Leah Penniman is a farmer and food sovereignty activist who cofounded Soul Fire Farm near Grafton, New York, in 2010. Penniman was born in 1980 to Adele Smith, an African American woman and a White father in Central Massachusetts. Penniman’s parents divorced at an early age. At age 16, Penniman began farming, working with The Food Project in Boston, Massachusetts. The Food Project is a non-profit organization that focuses on education about health, leadership, charity, and sustainable agriculture. The organization is also known for employing urban teenagers on farms and for community building.

Penniman attended Clark University, a private research university in Worcester, Massachusetts. She received her BA in Environmental Science and International Development in 2002. She received her MA in Science Education at Clark University in 2003. After graduating, Penniman lived in a food desert in Albany, New York, and worked on the U.S. Government-sponsored Special Supplemental Nutrition Program for Women, Infants, and Children (WIC).

In 2006, 26-year-old Penniman purchased 72 acres of land in Grafton, New York, to cofounded what would become Soul Fire Farm in 2010. The Soul Fire Farm’s purpose was to end racism and injustice in the food system. The organization adopted its name from a song, Soulfire, by Jamaican musician Lee “Cratch” Perry.

Penniman worked at the Food Project, Farm School, and Many Hands Organic Farm before starting Soul Fire Farm. She also worked internationally with farmers in Ghana, Haiti, and Mexico. Penniman served as a science teacher at University Park Campus School in Worcester, Massachusetts, Tech Valley High School in Rensselaer, New York, and Darrow School in New Lebanon, New York. She was also a founding director of the Harriet Tubman Democratic High School in Albany, New York.

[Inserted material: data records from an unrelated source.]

{"formula": "AgTaS3", "sg": "Cmcm", "case": "Mo substituting for Ta, 1 in 6", "xc": "DFT-PBEsol", "substitution energy [eV]": 1.8}
{"formula": "Si₃H", "case": "atomically thin sheet", "xc": "DFT (r2SCAN)", "ionization potential [eV]": 5.0}
{"formula": "Te", "sg": "C2", "case": "neutral tellurium vacancy (VTe) (site 2 of 2), -2% biaxial (112̄0) strain, 24-atom supercell, elemental reference states", "xc": "PBE+D3(BJ)", "defect formation energy [eV]": 1.0}
{"formula": "Cd2STe", "sg": "R3m", "case": "(11-20) surface, 4.4 Å film", "xc": "DFT-PBE", "electron affinity [eV]": 3.7}
{"formula": "ZrVWC₂", "sg": "R3m", "case": "(112̄0) facet, 9.3-Å-thick slab", "xc": "DFT (r2SCAN)", "density of states within about 0.2 eV of the Fermi level [states/eV per atom]": 0.599}
{"formula": "ordered MoS₁.₅Se₀.₅", "sg": "P3m1", "case": "neutral sulfur self-interstitial (Sᵢ), pure-element reservoirs, 24-atom supercell", "xc": "optB88-vdW", "remark": "doubtful: it includes the strain energy of another functional's geometry", "defect formation energy [eV]": 3.4}
{"formula": "CdZn2SSe2", "sg": "Cm", "xc": "DFT (LDA)", "lowest optical phonon at the zone centre (negative if imaginary) [cm⁻¹]": 52.99}
{"formula": "Ti2PdZn", "sg": "P4/mmm", "xc": "DFT-PBEsol", "density of states within about 0.2 eV of the Fermi level [states/eV per atom]": 1.045, "mean Fermi velocity [10⁵ m/s]": 2.718}
{"formula": "VWSi₄", "sg": "Cmmm", "case": "(010) facet, 3.9-Å-thick slab", "xc": "DFT-PBEsol", "density of states within about 0.2 eV of the Fermi level [states/eV per atom]": 1.162}
{"formula": "K2AlF5", "sg": "P4/mmm", "case": "Si substituting for Al, 1 in 4", "xc": "DFT-PBEsol", "remark": "doubtful", "net spin moment of the cell [μB]": 0.103, "largest spin moment on one atom [μB]": 0.002}
{"formula": "Heusler Co₂MnGa", "sg": "Fm3̄m", "case": "(110) facet, 6.0-Å-thick slab", "xc": "DFT-PBEsol", "work function [eV]": 4.7}
{"formula": "ZrWN₂", "sg": "P6̄m2", "case": "(112̄0) facet, 3.6-Å-thick slab", "xc": "DFT-PBEsol", "work function [eV]": 3.1}
{"formula": "WSSe", "sg": "R3m", "case": "sheet, 4 layers", "xc": "optB86b-vdW", "remark": "doubtful", "work function [eV]": 3.5}
{"formula": "wurtzite GaAs", "sg": "P63mc", "case": "(11-20) surface, 10.1 Å film", "xc": "RPBE", "electron affinity [eV]": 3.9, "expt.": "GaAs (cubic, F-43m): electron affinity 4.07 eV"}
{"formula": "ordered HfSe₁.₂Te₀.₈", "sg": "P3m1", "case": "indium replacing hafnium (InHf) (site 5 of 5), 6.67% In doping", "xc": "PBE+D3(BJ)", "lattice constant a [Å]": 3.785, "lattice constant c [Å]": 31.70, "mean distance from the doped site to its 6 nearest neighbours [Å]": 2.964, "change in volume per atom [%]": 1.159}
{"formula": "In2Ga3AlSb6", "sg": "Cm", "xc": "PET-OMat-S (machine-learned potential)", "bulk modulus [GPa]": 41}
{"formula": "ordered Ge₁.₅Si₁.₅N₄", "sg": "Pm", "case": "neutral missing nitrogen atom (VN) (site 5 of 8), pure-element reservoirs, 28-atom supercell", "xc": "PBE+D3(BJ)", "remark": "doubtful: it includes the strain energy of another functional's geometry", "defect formation energy [eV]": 5.3}
{"formula": "InGa₂AlP₄", "sg": "Pm", "xc": "HSE03", "remark": "doubtful: it includes the strain energy of another functional's geometry", "energy of mixing from Ga3AlP4 and In3AlP4 in the Amm2 structure [meV/atom]": 17.54}
{"formula": "MoSeTe", "case": "neutral missing tellurium atom (VTe) (site 2 of 2) in a sheet, pure-element reservoirs, 36-atom supercell", "xc": "r2SCAN+D3(BJ)-ATM", "remark": "doubtful: it includes the strain energy of another functional's geometry", "defect formation energy [eV]": 1.8}
{"formula": "CoPd", "sg": "Pmmm", "case": "(110) surface, 4.2 Å film", "xc": "DFT (r2SCAN)", "work function [eV]": 5.0}
{"formula": "CaMn₅S₆", "sg": "C2/m", "case": "(100) facet, 11.1-Å-thick slab", "xc": "DFT-PBE", "remark": "not the ground state", "mean distance to the nearest neighbour [Å]": 2.462, "distance between the film's outermost nuclei [Å]": 9.606, "shortest distance between two atoms [Å]": 2.339}
{"formula": "CoNiSi₄", "sg": "R3̄m", "case": "neutral missing nickel atom (VNi), 24-atom supercell", "xc": "DFT-PBE", "density of states within about 0.4 eV of the Fermi level [states/eV per atom]": 0.260}
{"formula": "Ta₂W₂Se₇Te", "sg": "P3m1", "xc": "optB88-vdW", "density of states within about 0.4 eV of the Fermi level [states/eV per atom]": 0.374}
{"formula": "In₂Ga₂SSe₃", "sg": "P3m1", "case": "germanium replacing gallium (GeGa) (site 2 of 2), on 1 of 8 sublattice sites", "xc": "PBE+D3", "remark": "doubtful: it includes the strain energy of another functional's geometry", "substitution energy [eV]": 1.3}
{"formula": "Fe2As", "sg": "P4/nmm", "xc": "WC", "density of states within about 0.2 eV of the Fermi level [states/eV per atom]": 0.977, "spin polarisation near the Fermi level [%]": -70.87, "largest spin moment on one atom [μB]": 2.113, "expt.": "ordered moment 2.05 μB (for Fe, 290 K, Fe II site)"}
{"formula": "NiFe", "sg": "R3̄m", "case": "(101̄0) facet, 3.6-Å-thick slab", "xc": "SevenNet-0 (machine-learned potential)", "surface energy [J/m²]": 2.2}
{"formula": "NaFeAs", "sg": "P4/nmm", "case": "hafnium replacing sodium (HfNa), on 1 of 8 sublattice sites", "xc": "WC", "remark": "doubtful: it includes the strain energy of another functional's geometry", "substitution energy [eV]": -0.1}
{"formula": "beta-TaNO", "case": "(001) facet, 5.1-Å-thick slab", "xc": "DFT (r2SCAN)", "remark": "doubtful: it includes the strain energy of another functional's geometry", "surface energy [J/m²]": 1.6}
{"formula": "Sr₂FeH₆", "sg": "Fm3̄m", "case": "(111) facet, 12.9-Å-thick slab", "xc": "DFT-PBEsol", "remark": "doubtful", "theoretical band gap [eV]": 1.2}
{"formula": "2H-MoSe₂", "xc": "DFT (LDA)", "theoretical widest gap near the Fermi level [eV]": 0.678, "theoretical gap between filled and empty levels [eV]": 0.678, "expt.": "band gap 1.1 eV (2H, indirect)"}
{"formula": "YSc₄N₅", "sg": "I4/m", "case": "(001) facet, 4.6-Å-thick slab", "xc": "DFT (r2SCAN)", "ionization potential [eV]": 3.3}
{"formula": "ZnCl₂", "sg": "P4₂/nmc", "case": "atomically thin sheet, 1-layer slab", "xc": "vdW-DF-cx", "cleavage energy [J/m²]": 0.3}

In 2018, Penniman published a book called Farming While Black, which was designed to create sustainable, equitable, profitable, and dignified relationships with food that historically disenfranchised communities, including especially African Americans, eat and the land that produces the food. The Soros Racial Justice Fellowship, Fullbright Program, the Presidential Award for Science Teaching, NYS Health Emerging Innovator Awards, and the Andrew Goodman Foundation have all recognized Penniman’s work with Soul Force Farm.

In 2019, Penniman was awarded the James Beard Foundation Leadership Award for facilitating food sovereignty programs. Penniman identifies her sexuality as being genderqueer. She is in a relationship with a partner, Jonah Vitale-Wolff, and they have two children, Neshima and Emet Vitale-Penniman.